Chicago | Reuters — U.S. corn futures climbed for a seventh session to their highest in a year on Tuesday as rainy weather and soggy fields across the U.S. corn belt stalled spring planting.
Wheat also advanced on worries about winter crop damage due to heavy rains and flooding in the southern U.S. Plains.
Soybeans turned lower after a report that the U.S. Department of Agriculture (USDA) may soon announce a trade-war aid package for farmers that could boost soybean plantings and possibly further swell record-large stocks of the oilseed.
A weekly USDA crop progress report late on Monday said U.S. corn and soybean plantings were progressing even more slowly than had been feared.
USDA said a lower-than-expected 49 per cent of the U.S. corn crop has been planted, the slowest pace on record, based on data going back to 1980. Soybeans were 19 per cent planted, also short of market expectations.
“Crop progress came in slightly below expectations for corn and below expectations for soybeans, and the big weather event overnight and today is still having a positive influence on wheat,” said Ted Seifried, chief agriculture market strategist with Zaner Group.
Prices, however, have retreated from session highs on technical selling and profit taking following recent strong gains.
Corn’s seven-session rally, which has taken prices up more than 10 per cent, may prompt U.S. farmers to plant corn later in the spring despite potential yield declines and reduced insurance coverage for fields sown after local planting deadlines.
“The economics of this crop have changed dramatically in the last eight days, which makes it more difficult to imagine some of these massive prevented planting acreage numbers that some people have been talking about,” Seifried said.
Chicago Board of Trade (CBOT) July corn ended up 5-1/4 cents at $3.94-1/4 per bushel after peaking at $3.99, the highest point for a most active contract since May 29, 2018 (all figures US$).

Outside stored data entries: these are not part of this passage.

Computed values

compound, space group, functional, density ρ [g/cc]
tetragonal Fe3Ba5F19, I4/m, r2SCAN+U, 4.76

Calculated properties

Calculations on TiSiO4 (space group #63) with PBEsol yield an energy relative to the F-43m phase of 75.37 meV atom⁻¹.
Calculations on InBi (space group #59) with LDA (remark: doubtful) yield an energy relative to the F-43m phase of -52.25 meV atom⁻¹.
Calculations on InAlSb2 (space group #160) with PBEsol yield an energy relative to the F-43m phase of 0.19 meV atom⁻¹.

DFT results

Crystal & Space group & System & Method & Remark & Result & expt. \\
\hline
CaGe2O5 & P-1, no. 2 & uniaxial [010] strain of +3% & rigid-ion Morse (force field) & - & volume 11.8 Å³ per atom & unstrained CaGe2O5 (P-1): volume = 11.35 Å³/atom (diffraction) \\
WO3 & P4/nmm & - & DFT (PBE) & doubtful & shortest distance from W to its first shell of neighbours 1.751 Å & - \\
Al4PSb3 & Pmm2 & +2% biaxial strain in the (001) plane, other dimensions held & DFT (PBEsol) & - & lowest optical phonon at the zone centre (negative if imaginary) 61.52 cm⁻¹ & - \\
Co3NiSiPb & P3m1 & -1% uniaxial strain along [0001] & DFT (PBE) & - & net magnetic moment 0.39 μB per atom & - \\
TaWS3Te & P3m1 & - & DFT-LDA & doubtful: it includes the strain energy of another functional's geometry & formation energy -0.88 eV per atom & - \\
cristobalite-type BPO4 & I-4 & - & HSE06@PBE & - & computed band gap 9.57 eV & - \\
Ti6CN5 & P2/m, no. 10 & (001) in-plane biaxial strain of +0.8% & DFT (PBEsol) & - & density of states within about 0.4 eV of the Fermi level 0.385 states/eV per atom; energy relative to the unstrained cell 2.176 meV/atom; mean in-plane stress, positive in tension 4.653 GPa & - \\
ordered ZnS0.625Se0.375 & P3m1, no. 156 & - & DFT (r2SCAN) & - & mean electron effective mass 0.17 electron masses & - \\
NbMoSi4 & Cmmm & on the lattice of CoMoSi4 & PET-OMat-S (machine-learned potential) & - & shear modulus (Hill average) 154.6 GPa; Young's modulus (Hill average) 386.5 GPa & - \\
tantalum niobium vanadium oxide (Ta2NbVO10) & Pm, no. 6 & at a pressure of 1.5 GPa & DFT (r2SCAN) & - & computed smallest direct gap 1.897 eV & - \\
TiTe (titanium(II) telluride) & Fm-3m, no. 225 & - & DFT (PBEsol) & not the ground state; doubtful & volume 21.6 Å³ per atom & TiTe (P63/mmc): volume = 20.34 Å³/atom (diffraction) \\
titanium tantalum niobium carbide (TiTaNbC3) & I4mm, no. 107 & uniaxial [110] strain of -0.5% & DFT (PBE) & - & volume 10.9 Å³ per atom & - \\
calcium cobalt nickel arsenide (CaCoNiAs2) & I-4m2, no. 119 & (110) in-plane biaxial strain of +2% & RPBE & - & computed band gap 0.00 eV & - \\
Ba2AlTaO6 & Fm-3m & - & DFT (r2SCAN) & - & elastic Debye temperature 527.7 K & - \\
NiBr2 (nickelous bromide) & R-3m, no. 166 & - & PBE+D3(BJ) & - & largest spin moment on one atom 1.367 μB & ordered moment = 2 μB (CdCl2 type, for Ni) \\
BaCa2PAs & P4mm & +1.6% biaxial strain in the (100) plane & DFT (PBE) & - & lattice constant c 7.346 Å; density 2.858 g/cm³; mean distance to the nearest neighbour 2.891 Å; shortest distance from P to its first shell of neighbours 2.761 Å; longest distance from P to its first shell of neighbours 3.071 Å; strain normal to the (100) plane -0.903 % & - \\
CrMoC2S2 & P2/m, no. 10 & - & DFT (PBEsol) & - & formation energy 0.46 eV per atom & - \\
VSe2 (vanadium(IV) selenide) & P-3m1, no. 164 & - & DFT (r2SCAN) & not the ground state & density of states within about 0.2 eV of the Fermi level 0.421 states/eV per atom; mean Fermi velocity 2.548 10⁵ m/s; spin polarisation near the Fermi level 47.94 %; largest spin moment on one atom 1.152 μB & - \\
intermetallic TiNbAl2 & P4/mmm, no. 123 & - & BLYP & - & formation energy -0.36 eV per atom & - \\
lithium magnesium cadmium oxide (LiMg2Cd3O8) & R3m, no. 160 & - & LAK & - & computed band gap 0.00 eV & - \\
ordered CrP0.5As0.5 & Pmn2_1, no. 31 & - & DFT (PBE) & - & longest distance from P to its first shell of neighbours 2.769 Å & - \\
molybdenum cobalt boride (MoCoB) & Pnma, no. 62 & - & DFT (PBE) & - & volume 10.2 Å³ per atom & volume = 10.26 Å³/atom (diffraction) \\
LiGaS2 & Pna21 & - & PET-OMAD-S+D3(BJ) (machine-learned potential) & - & formation energy -1.13 eV per atom & - \\
lanthanum rhodium germanide (LaRhGe3) & I4mm, no. 107 & (110) in-plane biaxial strain of +3% & MACE-MPA-0 (machine-learned potential) & - & volume 20.9 Å³ per atom & - \\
Computed values

Within r2SCAN, the vacancy left by removing one Al atom from the Al/Ru-terminated (110) surface of Os2Al3-type Ru2Al3 (ideal cut) (remark: not checked against measurements; its lowest form is Ru vacancy plus Ru on Al's site; this ideal face wouldn't be stable in equilibrium; uses lower magnetic states in which it wasn't relaxed) is found to have a Vineyard frequency prefactor, hop along [-110] of 19 THz and a magnitude of the imaginary frequency at the saddle point, along [-110] of 2.4 THz.

Within HSE06, P42/nmc HfO2 in which cerium atoms grouped on neighbouring sites replace 12.5% of the host cations (stress-free, Hf28Ce4O64 cell) (remark: not checked against measurements; the tetragonal cell is distorted, and is tetragonal only on average) is found to have a shortest pseudocubic lattice parameter of 5.109 angstrom, a middle pseudocubic lattice parameter of 5.139 angstrom and a pseudocubic long-axis length of 5.248 angstrom.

July soybeans fell 9-3/4 cents to $8.22 a bushel, shedding earlier gains after a report that farmers may be paid $2 per bushel to offset losses from the U.S.-China trade war.
“That is a pretty enticing carrot, and that tells me that they are going to try to get as many bean acres in as possible, at the expense of corn,” said Matt Connelly, analyst with The Hightower Report.
CBOT July wheat was 1/2 cent higher at $4.78-3/4 a bushel after peaking at $4.92-3/4, the highest since Feb. 25.